Pubdate: Thu, 22 Sep 2005
Source: Sarasota Herald-Tribune (FL)
Copyright: 2005 Sarasota Herald-Tribune
Contact:  http://www.heraldtribune.com/
Details: http://www.mapinc.org/media/398
Author: Michael A. Scarcella
Bookmark: http://www.mapinc.org/coke.htm (Cocaine)

COCAINE EVIDENCE ALLOWED IN TRIAL

BRADENTON -- About 9 pounds of cocaine seized by police during a drug 
traffic stop this year can be admitted at trial despite defense 
arguments that the stop was illegal, a judge ruled Wednesday.

Attorneys for Sarasota residents Milton Borjas Delacruz and Arturo 
Oviedo argued that Bradenton police had no basis to stop the vehicle 
in which the men were riding Feb. 23 on Cortez Road in Bradenton.

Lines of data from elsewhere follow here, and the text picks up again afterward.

compound  symmetry  theory  remark  highest-frequency Γ mode without LO–TO splitting [cm-1]
Zr2Pd2AlTi  I-42d  ML-r2SCAN  without LO-TO splitting  311
BeSe2  #205  ML-r2SCAN  without LO-TO splitting  377
LiHoZnS3  #63  ML-r2SCAN+rVV10  without LO-TO splitting  374
In7Ge21Te2Rh  #221  ML-r2SCAN  without LO-TO splitting  253
La(CN2)Cl  #11  ML-r2SCANh  without LO-TO splitting  2103
Hf2TiS6  #12  ML-r2SCAN+rVV10  without LO-TO splitting  345
PbVO3(OH)  #2  ML-r2SCAN+rVV10  without LO-TO splitting  3503
CuFe(CO3)2  #2  ML-r2SCAN+U  without LO-TO splitting  1449
Sr3CoTa2O9  P-3m1  ML-r2SCAN+U  without LO-TO splitting  879
ZnScGaS4  #82  ML-r2SCAN  without LO-TO splitting  378
AgFe2CrZr2S8  #8  ML-r2SCAN  without LO-TO splitting  370
Ag2ZnGeS4  C2  ML-r2SCAN  without LO-TO splitting  384
ordered Hg0.5Cd0.5Te  #84  ML-r2SCAN+rVV10  without LO-TO splitting  187
Na2Cu2NpSe4  C2/m  ML-r2SCAN  without LO-TO splitting  221
Zn3InYO6  #160  ML-r2SCAN  without LO-TO splitting  620
Ra3Bi2O6  #87  ML-r2SCAN  without LO-TO splitting  614
Sc3MgAlS7  Cmmm  ML-r2SCAN  without LO-TO splitting  436
HfRu3C  #221  ML-r2SCAN  without LO-TO splitting  479
ZnSb2S4  C2/m  ML-r2SCAN+rVV10  without LO-TO splitting  346
AuCl2F12  P-1  ML-r2SCAN+rVV10  without LO-TO splitting  791
CdC4N2H4F2  C2/m  ML-r2SCAN+rVV10  without LO-TO splitting  3378
SrZr2O5  #70  ML-HSE06  without LO-TO splitting  788
Ag6Ga  R-3m  ML-r2SCAN  without LO-TO splitting  178
RuP2  #194  ML-HSE06+D3  without LO-TO splitting  528
Sr2B2O5  P21/c  ML-r2SCAN  without LO-TO splitting  1445
CrTi23O48  #1  ML-r2SCAN  without LO-TO splitting  870
Sr3HfSn3Pt4O19  C2/c  ML-r2SCAN  without LO-TO splitting  695
LuB4  P4/mbm  ML-r2SCAN  without LO-TO splitting  1325
Cu6As2Se  #129  ML-r2SCAN  without LO-TO splitting  237
Mg2Ga3Si  #6  ML-r2SCAN  without LO-TO splitting  312
Mg3Sc6Hf2Te16  #12  ML-r2SCAN  without LO-TO splitting  265
Mg5Be7As8  R32  ML-r2SCAN+rVV10  without LO-TO splitting  517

The defense attorneys said, among other things, that police used an 
unreliable confidential informant who was in custody when he said he 
would help investigators.

Also, authorities did not see a traffic violation before a sheriff's 
deputy stopped Delacruz's car in the 4400 block of 67th Street West.

But Judge Peter Dubensky said police had enough background details 
about the suspect to make a stop, confront the man, arrest him and 
search his car.

Detectives knew the type of car Delacruz was driving, where he was 
going and what he looked like. The confidential informant recognized 
Delacruz in a driver's license photo. Surveillance teams were in 
place along Cortez Road, and Delacruz drove into a trap.

He and Oviedo were arrested at gunpoint before the pair could deliver 
the cocaine to associates in a house where other drug deals have 
taken place, authorities said.

"His (Delacruz's) name came up as one of the biggest drug dealers 
around here," Bradenton police Detective Mike Skoumal said Wednesday.

The confidential informant, meanwhile, is charged in federal court 
with drug and weapons violations.

He was arrested during a traffic stop the morning of Feb. 23 and, 
within hours, arranged a deal to entrap Delacruz the same day, police said.

Oviedo and Delacruz could face life in prison if they are convicted. 
Trial is scheduled for November.

Delacruz had a trafficking conviction dropped in 2003 when an 
appellate court ruled that prosecutors had not linked him to a small 
brick of cocaine found in a kitchen cupboard in his house in Sarasota.